Perhaps one could represent word embeddings as vertices, rather than vectors? Suppose you find "Python" and "scripting" in the same context. You draw a weighted edge between them. If you find the same words again you reduce the weight of the edge. Then to compute the similarity between two words, just compute the weighted shortest path between their vertices. You could extend it to pair-wise sentence similarity using Steiner trees. Of course it would be much slower than cosine similarity, but probably also much more useful.

Embeddings represent more than P("found in the same context").

It is true that cosine similarity is unhelpful if you expect it to be a distance measure.

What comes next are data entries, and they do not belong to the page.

Surrogate-model predictions

We ran ML-HSE on Na on Ga's site next to interstitial Cl in β-Ga2O3 (space group C2/m) (remark: shallow levels aren't counted) and found that its E(-1/-2) - E_VBM is 3.67 eV.
We ran estimated HSE on interstitial Fe next to a Hf-site vacancy (Fe_i–V_Hf) in HfO2 (space group Pca21, No. 29) (remark: shallow levels aren't counted) and found that its E(0/-1) - E_VBM is 1.68 eV.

These calculated values have been blurred a little, so none is exact.

Based on approximate r2SCAN, the Eb for S_O^{0} + Si_Hf^{0} → (S_O-Si_Hf)^{0} (positive = bound) for S on O's site next to Si on Hf's site in monoclinic HfO2 (P21/c) (remark: a level of S_O–Si_Hf may be missing) is estimated at about 1.9 eV.
We consider Mg at the Zn position next to Li at the Zn position in InGaZnO4 (IGZO) (P2/m, monoclinic, ordered alloy), for which the approximate HSE06 Eb for Li_Zn^{1-} + Mg_Zn^{0} → (Li_Zn-Mg_Zn)^{1-} (positive = bound) is about 0.40 eV.
Density functional theory with approximate HSE06 puts the Eb for O_F^{1+} + O_F^{1+} → (O_F-O_F)^{2+} (positive = bound) for O at the F position next to O at the F position in cubic calcium fluoride (remark: the host may rearrange around O_F(+1)) at 3.82 eV.
Estimated Eb for P_Si^{1+} + v_Si^{3-} → (P_Si-v_Si)^{2-} (positive = bound) for a missing Si atom next to P at the Si position in β-silicon nitride (P6_3/m, hexagonal) (remark: the host may rearrange around P_Si–v_Si(-2); P_Si–v_Si can rearrange into a lower defect; v_Si can rearrange into a lower defect) (approximate PBE0): about 2.43 eV.
The approximate HSE06 value of the Eb for Fermi energy at mid-gap (positive = bound) for Lu at the Hf position next to In at the Hf position in monoclinic hafnium oxide is about -0.3 eV.
With exchange and correlation described by approximate HSE06, the Eb for Bi_Si^{1+} + v_Si^{2-} → (Bi_Si-v_Si)^{1-} (positive = bound) for a monovacancy next to a substitutional Bi dopant in c-silicon (remark: the host may rearrange around v_Si(-2)) is about 2.40 eV.
In the case of a missing O atom next to F at the O position in zircon-type hafnium silicate, the Eb for F_O^{1+} + v_O^{2+} → (F_O-v_O)^{3+} (positive = bound) from approximate HSE06 is 0.37 eV.
Property: Eb for Cl_Se^{1+} + v_W^{1-} → (Cl_Se-v_W)^{0} (positive = bound); system: Cl on Se's site next to a vacancy of W in 2H-WSe2 (P63/mmc); approximate HSE06 value: 1.52 eV.
For Sn at the Ga position next to Cu at the Ga position in zincblende gallium arsenide, we find the approximate r2SCAN Eb for Cu_Ga^{1-} + Sn_Ga^{1+} → (Cu_Ga-Sn_Ga)^{0} (positive = bound) to be about 0.31 eV.
Estimated Eb for v_O^{2-} + v_O^{1-} → (v_O-v_O)^{3-} (positive = bound) for a missing O atom next to a missing O atom in HfSiO4 (hafnium silicate) (I4_1/amd, tetragonal) (approximate HSE06): 0.14 eV.
Density functional theory with approximate r2SCAN puts the Eb for Zn_Al^{1-} + H_i^{1-} → (Zn_Al-H_i)^{2-} (positive = bound) for Zn on Al's site next to interstitial H in alpha-Al2O3 (R-3c) at about 0.02 eV.
The entry for a vacancy of O next to interstitial H in Si2N2O (Cmc21) records the approximate r2SCAN Eb for v_O^{1-} + H_i^{1-} → (v_O-H_i)^{2-} (positive = bound) as 0.4 eV.
With approximate HSE06, the Eb for Fermi energy at the conduction band edge (positive = bound) for Y on Ca's site next to interstitial F in CaF2 (Fm-3m) (remark: the host may rearrange around Y_Ca–F_i(-2); the host may rearrange around Y_Ca(-1)) is -0.2 eV.
Estimated by a model fitted to DFT

TiN(001) on MgTiO3(0001) (ilmenite structure) / ML-estimated r2SCAN+rVV10 (remark: this method failed a lab check: a work of adhesion's change between two substrates) / work of interfacial separation per unit area 0.93 J/m^2
In(001) [I4/mmm] on top of TiC(100) [Fm-3m] / ML-estimated r2SCAN+rVV10 / interface separation energy 1.6 J/m^2
ZrTe2(0001) [P-3m1] on top of LaRh2(111) [Fd-3m] / ML-estimated r2SCAN+rVV10 / interface separation energy 1.56 J/m^2
NaBiO3(0001) [R-3] on top of CdAs2(100) [I4_122] / ML-estimated r2SCAN+rVV10 / interface separation energy 0.85 J/m^2
Ta2Se3(10-1) [P2_1/m] on top of TaO2(110) [P4_2/mnm] / ML-estimated r2SCAN+rVV10 / interface separation energy 0.56 J/m^2
LiCl(100) [Fm-3m] on top of SrMoO4(001) [I4_1/a] / ML-estimated r2SCAN+rVV10 / interface separation energy 0.37 J/m^2
P4/mmm K2PdCl4(001) on Fm-3m LiCl(100) / ML-estimated r2SCAN+rVV10 / interface separation energy 0.19 J/m^2
Ba2ZnN2(101) [I4/mmm] on top of Cs2Se3(110) [Cmc2_1] / ML-estimated r2SCAN+rVV10 / interface separation energy 0.54 J/m^2
Mo2N(101) [I4_1/amd] on top of La2O2Te(103) [I4/mmm] / ML-estimated r2SCAN+rVV10 (remark: this method failed a lab check: work of separation) / interface separation energy 1.95 J/m^2
MnAs(10-10) [P6_3/mmc] on top of Ga2AsP(100) [P-4m2] [zincblende (110)] / ML-estimated r2SCAN+rVV10 (remark: this method failed a lab check: work of separation) / interface separation energy 1.53 J/m^2
YAlO3(001) [Pnma] on top of CeO2(110) [Fm-3m] / ML-estimated r2SCAN+rVV10 / interface separation energy 1.75 J/m^2
Nb2GaC(0001) [P6_3/mmc] on top of Cu2ZnSnS4(100) [I-4] / ML-estimated r2SCAN+rVV10 (remark: this method failed a lab check: work of separation) / interface separation energy 3.16 J/m^2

Estimated by a model fitted to DFT

Formula; Functional; Remark; Work of separation [J/m²]
hexagonal Nb4AlC3(0001) on top of cubic BaO(100); ML-r2SCAN+rVV10; this method failed a lab check: work of separation; 1.1
tetragonal Ta3B2(110) on top of cubic Mg2Si(110); ML-r2SCAN+rVV10; this method failed a lab check: work of separation; 3.1
orthorhombic Ag2SO4(011) on top of cubic CdS(110); ML-r2SCAN+rVV10; -; 0.9
hexagonal Zr5Al3C(10-10) on top of cubic YPt3(110); ML-r2SCAN+rVV10; -; 4.8
Pmmn Cu3Sn(001) on P-3m1 La2O3(0001); ML-r2SCAN+rVV10; this method failed a lab check: work of separation; 0.6
rhombohedral MoB2(10-14) on top of tetragonal Fe2B(101); ML-r2SCAN+rVV10; -; 3.8
trigonal SiTe2(0001) on top of tetragonal TaP(001); ML-r2SCAN+rVV10; -; 3.5
cubic YMg(111) on top of cubic LaPt2(111); ML-r2SCAN+rVV10; -; 3.2
cubic MgPd(100) on top of cubic YZn(100); ML-r2SCAN+rVV10; -; 3.6
tetragonal ZnF2(101) on top of orthorhombic YScO3(110); ML-r2SCAN+rVV10; -; 2
P-62m TaN(10-10) on P2/c Lu2WO6(100); ML-r2SCAN+rVV10; this method failed a lab check: work of separation; 2.6
cubic VRh3(110) on top of hexagonal LaCu2(10-11); ML-r2SCAN+rVV10; -; 3.6
tetragonal Pd4Se(001) on top of cubic ZrRu(100); ML-r2SCAN+rVV10; -; 5
tetragonal ThCl4(100) on top of hexagonal CaP(10-10); ML-r2SCAN+rVV10; -; 0.7
Cmcm SnSe(010) on Fm-3m NaBr(110); ML-r2SCAN+rVV10; -; 0.3
WSi2(110) with a Ca(111) overlayer; ML-r2SCAN+rVV10; this method has passed no lab check, and failed one on pairs that react; 2.2
Pm-3m YbHg(100) on Cmc21 WP2(010); ML-r2SCAN+rVV10; -; 2.6
hexagonal NbB2(10-11) on top of orthorhombic FeSe2(001); ML-r2SCAN+rVV10; this method failed a lab check: work of separation; 1.7
cubic MgAu(100) on top of orthorhombic Rb2S5(001); ML-r2SCAN+rVV10; this method failed a lab check: work of separation; 1.9
Zr-terminated CaZrO3(010) with a Pb(111) overlayer; ML-r2SCAN+rVV10; this method failed a lab check: a work of adhesion's change between two substrates; 0.6
tetragonal AlInAs2(100) [zincblende (110)] on top of tetragonal MgH2(101); ML-r2SCAN+rVV10; -; 1
tetragonal CuMnAs(001) on top of cubic AlP(110); ML-r2SCAN+rVV10; this method failed a lab check: work of separation; 1.8
P-6m2 WN(10-10) on P63/mmc MgMoN2(0001); ML-r2SCAN+rVV10; this method failed a lab check: work of separation; 2.3
Pm-3m TmIn3(111) on I4/mcm Ni2B(101); ML-r2SCAN+rVV10; -; 3.1
Cmcm TiSi2(010) on Fm-3m Pb(100); ML-r2SCAN+rVV10; -; 1.6
Pna21 ZnCl2(010) on F-43m BP(110); ML-r2SCAN+rVV10; -; 0.6
P63/mmc La(0001) on I4/mmm Na3PaF8(110); ML-r2SCAN+rVV10; this method failed a lab check: work of separation; 1
cubic Ac(110) on top of orthorhombic ScGe(010); ML-r2SCAN+rVV10; -; 1.6
quartz-structured GeO2(0001) with a Ta(110) overlayer; ML-r2SCAN+rVV10; this method failed a lab check: a work of adhesion's change between two substrates; 2.1
hexagonal Ru2B3(10-12) on top of hexagonal NbN(10-10); ML-r2SCAN+rVV10; -; 3
cubic YPt3(110) on top of orthorhombic Ba3P4(010); ML-r2SCAN+rVV10; this method failed a lab check: work of separation; 2.8
P63/mmc PdTe(0001) on I4/m Ti5Te4(100); ML-r2SCAN+rVV10; -; 1.1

Estimated by a model fitted to DFT

zinc-blende boron arsenide (F-43m, no. 216), migration of the molybdenum interstitial, q=+1 | surrogate r²SCAN | migration barrier: 1.75 eV
CdTe (F-43m), Mn migration by the interstitial mechanism, zinc-blende, charge +3 | ML-estimated r²SCAN | migration barrier: 0.8 eV
zinc telluride, diffusion of the La_Zn-V_Zn complex, q=-1 | ML-r²SCAN | migration barrier: 1.63 eV
4H-silicon carbide (P63mc, no. 186), diffusion of the As_Si-V_Si complex, q=-1 | surrogate r²SCAN | migration barrier: 3.96 eV
zinc-blende ZnS (F-43m, no. 216), migration of the tungsten interstitial, q=+4 | ML-predicted HSE | migration barrier: 1.64 eV
zircon-type hafnium silicate (I41/amd, no. 141), migration of the silver interstitial, q=+2 | ML-r²SCAN | migration barrier: 0.29 eV
Si2N2O (Cmc21), Cu migration by the interstitial mechanism, orthorhombic, charge +2 | ML-estimated HSE | migration barrier: 0.37 eV
rock-salt zirconium nitride (Fm-3m, no. 225), diffusion of the Nb_Zr-V_Zr complex | estimated r²SCAN | migration barrier: 4.09 eV
β-silicon nitride (P63/m, no. 176), migration of the hafnium interstitial, q=0 | surrogate HSE | migration barrier: 0.67 eV
Al2O3 (C2/m), Cu migration by the interstitial mechanism, θ-phase, charge +2 | estimated r²SCAN | migration barrier: 0.49 eV
HfO2 (P21/c), Pd migration by the interstitial mechanism, monoclinic, charge +4 | ML-predicted HSE | migration barrier: 3.59 eV
hexagonal lanthanum oxide (P-3m1, no. 164), migration of the cadmium interstitial, q=0 | ML-r²SCAN | migration barrier: 0.76 eV
rutile tin dioxide (P42/mnm, no. 136), migration of the silicon interstitial, q=0 | ML-r²SCAN | migration barrier: 0.96 eV
diamond-cubic carbon (Fd-3m, no. 227), migration of the bismuth interstitial, q=+1 | ML-predicted r²SCAN | migration barrier: 5.8 eV
rhombohedral lanthanum aluminate (R-3c, no. 167), migration of the palladium interstitial, q=+4 | estimated r²SCAN | migration barrier: 2.63 eV
wurtzite beryllium oxide (P63mc, no. 186), migration of the zirconium interstitial, q=+2 | estimated r²SCAN | migration barrier: 1.73 eV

Estimates for ideal, clean interfaces

1. Pm-3m LuMg(100) on Pnma Cr3C(011): ML-r2SCAN+rVV10 work of interfacial separation 3.92 J/m^2
2. Au(111) (Fm-3m) on top of Rb2SnCl6(100) (Fm-3m): ML-r2SCAN+rVV10 (remark: this method failed a lab check: work of separation) work of interfacial separation 0.26 J/m^2
3. Co(111) (Fm-3m) on top of Sr2NI(10-14) (R-3m): ML-r2SCAN+rVV10 (remark: this method failed a lab check: work of separation) work of interfacial separation 0.93 J/m^2
4. CuTe(001) (Pmmn) on top of BeSe(110) (F-43m): ML-r2SCAN+rVV10 (remark: this method failed a lab check: work of separation) work of interfacial separation 0.21 J/m^2
5. Cr5B3(001) (I4/mcm) on top of Ir2Si(001) (Pnma): ML-r2SCAN+rVV10 work of interfacial separation 5.27 J/m^2
6. LaPd3(110) (Pm-3m) on top of Ti5Se4(110) (I4/m): ML-r2SCAN+rVV10 work of interfacial separation 1.8 J/m^2
7. Fm-3m ZrN(100) on Fm-3m Co2MnGe(110): ML-r2SCAN+rVV10 work of interfacial separation 2.75 J/m^2
8. V5Si3(110) (I4/mcm) on top of Sr2Nb2O7(010) (Cmc2_1): ML-r2SCAN+rVV10 (remark: this method failed a lab check: work of separation) work of interfacial separation 1.47 J/m^2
Surrogate-model predictions

formula & functional & remark & work of separation [J m⁻²] \\
\hline
TiAl3 (101)/Cu (100) junction & surrogate r²SCAN+rVV10 & - & 3.2 \\
YGe3 (021)/Cu (100) junction & surrogate r²SCAN+rVV10 & - & 2.3 \\
Fe2O3 (10-11)/hexagonal GaN (10-10) junction & surrogate r²SCAN+rVV10 & - & 1.8 \\
Ta4N5 (100)/La2O2Te (101) junction & surrogate r²SCAN+rVV10 & this method failed a lab check: work of separation & 1.4 \\
TaSb2 (20-1)/MoP (0001) junction & surrogate r²SCAN+rVV10 & - & 3.4 \\
Li (110) on ReB2 (10−10) (rhenium diboride type) & surrogate r²SCAN+rVV10 & this method has passed no lab check, and failed one on pairs that react & 3 \\
P-3m1 CaMg2Sb2(0001) on P63/mmc BaAgSb(11-20) & surrogate r²SCAN+rVV10 & - & 0.9 \\
CuS2 (110)/CoB (210) junction & surrogate r²SCAN+rVV10 & - & 1.9 \\
Ag (100)/Ti3AlC (110) junction & surrogate r²SCAN+rVV10 & - & 3.2 \\
ZrSi2 (001)/LaS (100) junction & surrogate r²SCAN+rVV10 & - & 1.4 \\
Ni2Si (001)/NbSe2 (0001) junction & surrogate r²SCAN+rVV10 & - & 1.4 \\
Bi2OS2 (001)/PtP2 (100) junction & surrogate r²SCAN+rVV10 & - & 1.1 \\
DyH2 (111)/Ir4Si5 (10-1) junction & surrogate r²SCAN+rVV10 & - & 2.5 \\
tetragonal PbTiO3 (100)/Cu2CdSnTe4 (001) junction & surrogate r²SCAN+rVV10 & - & 0.6 \\
δ-NbN (100)/Ca2PI (0001) junction & surrogate r²SCAN+rVV10 & this method failed a lab check: work of separation & 0.4 \\
Fm-3m Pt(111) on P-3m1 PdTe2(0001) & surrogate r²SCAN+rVV10 & - & 2.1 \\
LuRh2 (100)/Sb2Te (0001) junction & surrogate r²SCAN+rVV10 & - & 2.5 \\
MgPd (110)/Si (110) junction & surrogate r²SCAN+rVV10 & this method failed a lab check: work of separation & 2.6 \\
HfTe2 (0001)/Ca4Sb2O (001) junction & surrogate r²SCAN+rVV10 & this method failed a lab check: work of separation & 0.4 \\
K (110) on Ta3N5 (110) (pseudobrookite type) & surrogate r²SCAN+rVV10 & this method failed its lab check & 1 \\
P4/nmm LaCuOSe(100) on Fm-3m LiI(110) & surrogate r²SCAN+rVV10 & - & 0.6 \\
K3Bi (0001)/InF3 (0001) junction & surrogate r²SCAN+rVV10 & - & 1.2 \\
CuInO2 (11-20)/VFeSb (100) junction & surrogate r²SCAN+rVV10 & - & 1.9 \\
Pnma Ir2Si(001) on R-3m CuCrO2(1-102) & surrogate r²SCAN+rVV10 & this method failed a lab check: work of separation & 1.7 \\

Estimated by a model fitted to DFT

According to ML-estimated r2SCAN+rVV10, Cmcm ZrGe2(001) on I4/mcm Ir3Si(001) has a separation work of 4.07 J m-2.
At the ML-estimated r2SCAN+rVV10 level, I4/mmm TiGa3(112) on Pnma SrCaSi(001) (remark: this method failed a lab check: work of separation) shows a separation work of 1.54 J m-2.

README: all listed values are machine-learned estimates of what the stated method would give and should not be cited as calculations or measurements. Some random noise has been added.

For a system consisting of one Mn atom in an interstitial position and the O interstitial in adjacent positions in the SiGe lattice, the surrogate HSE06 pair binding strength (energy by which the neutral pair lies below its separate neutral constituents) is 0.54 eV.
Next is germanium containing an extra Cl atom between lattice sites attached to a vacancy decorated with one Bi on adjacent substitutional sites, where surrogate HSE06 puts the trap binding energy (last interstitial only, all species neutral, positive if trapped) at 2.31 eV.
This section concerns substitutional Cd immediately neighbouring substitutional Te in germanium, whose binding energy (energy released when two neutral defects form a neutral pair) in surrogate HSE06 is 2.21 eV.
Modelling a complex of Ta occupying one Si site and a single Pd interstitial at nearest-neighbour separation in SiGe (F-43m) with surrogate HSE06, one finds that the complex binding energy (sum of the two neutral formation energies minus that of the neutral pair) is 1.7 eV.
We report the surrogate HSE06 trap binding energy (last interstitial only, all species neutral, positive if trapped) for Ta at an interstitial site added to a monovacancy with three B substituted in its first shell in silicon as 4.5 eV.
Note on a single Sn2V defect in Si after capturing a single Nb interstitial: sequential binding energy (energy with which the preformed neutral cluster holds one further neutral interstitial) with surrogate HSE06 is 2.0 eV.
We report the surrogate HSE06 binding energy for an empty Si lattice site immediately neighbouring Ni on the Ge sublattice in SiGe (remark: all defects neutral) as 1.12 eV.
The entry for a single F atom replacing Si with a substitutional Ni atom as its nearest neighbour in silicon records the surrogate HSE06 pair binding strength (energy by which the neutral pair lies below its separate neutral constituents) as 2.0 eV.
When SiGe, ordered as zinc blende (the real alloy is random) with Cu at an interstitial site sitting right next to Ni substituting for Ge is treated with surrogate HSE06, the defect-pair binding energy (all species neutral, positive for attraction) is 1.97 eV.
With exchange and correlation described by surrogate HSE06, the binding energy (separated minus paired, all defects neutral) for the Al_Ge substitutional defect paired with Cr substituting for Ge at nearest-neighbour distance in SiGe (F-43m) is 0.66 eV.
Estimated by a model fitted to DFT

crystal	functional	remark	W_sep [J m-2]
Fm-3m TiN(100) on P-3m1 La2O2S(0001)	ML-r2SCAN+rVV10	this method failed a lab check: work of separation	0.9
SrAl4O7 (001)/YF3 (010)	ML-r2SCAN+rVV10	-	1.7
Fm-3m ZrN(100) on I222 Ag2BaSnSe4(001)	ML-r2SCAN+rVV10	this method failed a lab check: work of separation	1.2
Fe3O4 (111)/cubic La (111)	ML-r2SCAN+rVV10	-	2.7
CoAl (110) deposited on diamond-structured C (001)	ML-r2SCAN+rVV10	this method failed its lab check	3.1
PbBr2 (100)/MgTi2O5 (001)	ML-r2SCAN+rVV10	-	0.3
NiS (02-21)/CoAl (111)	ML-r2SCAN+rVV10	-	3.3
MoSi2 (101)/Ti5Si3 (10-11)	ML-r2SCAN+rVV10	-	3.7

These calculated values have been blurred a little, so none is exact.

The short answer is that the approximate r²SCAN with HSE06 band edges Schottky barrier height for electrons for a ScCu contact on Ge (110) (remark: this method failed its lab check) is 0.1 eV.
Result for Pm-3m MgAg(110) on I41/amd TiO2(101) (remark: this method failed a lab check: a barrier's change between two metals on one substrate), approximate r²SCAN+rVV10 with HSE06 band edges level, Schottky barrier height for electrons: -0.75 eV.
The Schottky barrier height for electrons obtained with approximate r²SCAN+rVV10 with HSE06 band edges for a film of cubic ScB12 (100) on monoclinic AlGa3N4 (010) [wurtzite (11-20)] (remark: this method failed a lab check: a barrier's change between two metals on one substrate) is 0.94 eV.
The short answer is that the approximate r²SCAN+rVV10 with HSE06 band edges Schottky barrier height for electrons for a film of tetragonal MoO2 (100) on trigonal SrSb2O6 (10-11) (remark: this method failed a lab check: a barrier's change between two metals on one substrate) is about 1.3 eV.
The approximate r²SCAN+rVV10 with HSE06 band edges Schottky barrier height for electrons for a film of pyrite-type PdSb2 (100) on cubic BP (100) (remark: this method failed a lab check: a barrier's change between two metals on one substrate) is 1.2 eV.
For a film of tetragonal Ta2Ni (211) on rhombohedral B6P (10-11) (remark: this method failed a lab check: a barrier's change between two metals on one substrate), the approximate r²SCAN+rVV10 with HSE06 band edges Schottky barrier height for electrons is about 1.65 eV.
In approximate r²SCAN+rVV10 with HSE06 band edges, the Schottky barrier height for electrons associated with monolayer HfSe2 on Au(111) (remark: this method failed a lab check: a barrier's change between two contacts, against spectra) is about 0.21 eV.
We consider amorphous Nd0.7Al0.3O1.5 on 4H-SiC (remark: a learned potential made the glass; this method failed a lab check: barrier for electrons; 4f levels left out), for which the approximate r²SCAN with hybrid band edges electron barrier from the semiconductor into the insulator is 0.17 eV.
For Nb4N5 on Si(111) (remark: this method failed its lab check), approximate r²SCAN with HSE06 band edges gives the Schottky barrier height for electrons as about 1.0 eV.
For a system consisting of a film of monoclinic NbSb2 (20-1) on monoclinic Ta2O5 (100) (remark: this method failed a lab check: a barrier's change between two metals on one substrate), the approximate r²SCAN+rVV10 with HSE06 band edges Schottky barrier height for electrons is 1.08 eV.
For a V3Rh contact on diamond (111) (remark: this method failed its lab check), approximate r²SCAN with HSE06 band edges gives the Schottky barrier height for electrons as about 4.1 eV.
The approximate r²SCAN with HSE06 band edges result for the Schottky barrier height for electrons of an YCo5 contact on Si (100) (remark: this method failed its lab check) is about 0.47 eV.
Machine-learning estimates, not calculations

formula	theory	remark	W_sep [J m-2]
film of Cmcm NiB(010) on C2/m Ga4GeO8(001)	ML-estimated r2SCAN+rVV10	this method failed a lab check: work of separation	1.38
film of I-42d CuPN2(110) on P2_1/c Ba2TiO4(001)	ML-estimated r2SCAN+rVV10	-	1.37
rutile-type SiO2(110)–Y(0001) interface	ML-estimated r2SCAN+rVV10	this method failed a lab check: a work of adhesion's change between two substrates	2.08
film of I4/mcm TiSb2(101) on P4/nmm ZrS(001)	ML-estimated r2SCAN+rVV10	-	0.71
P4132 Nb3Al2C(110) on Fd-3m C(110)	ML-estimated r2SCAN+rVV10	this method failed a lab check: work of separation	4.29
film of P6/mmm HfB2(0001) on Fm-3m Au(111)	ML-estimated r2SCAN+rVV10	-	4.26
Pm-3m NbO(100) on Fm-3m Al(100)	ML-estimated r2SCAN+rVV10	-	2.96
film of Pm-3m LaSn3(100) on P6_3/mmc YSF(0001)	ML-estimated r2SCAN+rVV10	this method failed a lab check: work of separation	0.92
Li-terminated LiAlO2(101)–Ce(111) interface	ML-estimated r2SCAN+rVV10	this method failed a lab check: a work of adhesion's change between two substrates	1.14
film of I-42d CdSiAs2(101) on Pca2_1 PtGeSe(010)	ML-estimated r2SCAN+rVV10	-	0.55
P6/mmm YCu5(10-10) on I4/mcm Co2B(110)	ML-estimated r2SCAN+rVV10	-	3.73
film of Fm-3m NbC(100) on P-6m2 WC(10-10)	ML-estimated r2SCAN+rVV10	-	2.65
film of Pnma Ni2Si(101) on Fdd2 Au2O3(110)	ML-estimated r2SCAN+rVV10	this method failed a lab check: work of separation	4.65
Im-3m Ra(100) on P63/mmc Ti3SiC2(0001)	ML-estimated r2SCAN+rVV10	-	1.85
film of P2_13 CoSi(100) on P6_3mc BeO(10-10)	ML-estimated r2SCAN+rVV10	this method failed a lab check: work of separation	0.9
film of Pnma Ni2Si(001) on Pca2_1 ZrO2(110)	ML-estimated r2SCAN+rVV10	this method failed a lab check: work of separation	2.51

[0,0,1] and [0,1,0] are orthogonal (cosine 0) but have euclidean distance √2, and 1/3 of vector elements are identical.

It is better if embeddings encode also angles, absolute and relative distances in some meaningful way. Testing only cosine ignores all distances.

  • Modern embeddings lie on a hypersphere surface, making euclidean equal to cosine. And if they don't, I probably wouldn't want to use them.

    • True, on a hypersphere cosine and euclidean are equivalent.

      But if random embeddings are gaussian, they are distributed on a "cloud" around the hypersphere, so they are not equal.

This was called ontology or semantic network. See e.g. OpenCyc (although it's rather more elaborate). What you propose is rather different than word embeddings, since it can't compare word features (think: connotations) nor ambiguity, and the way to discover similarities symbolically is not a well-understood problem.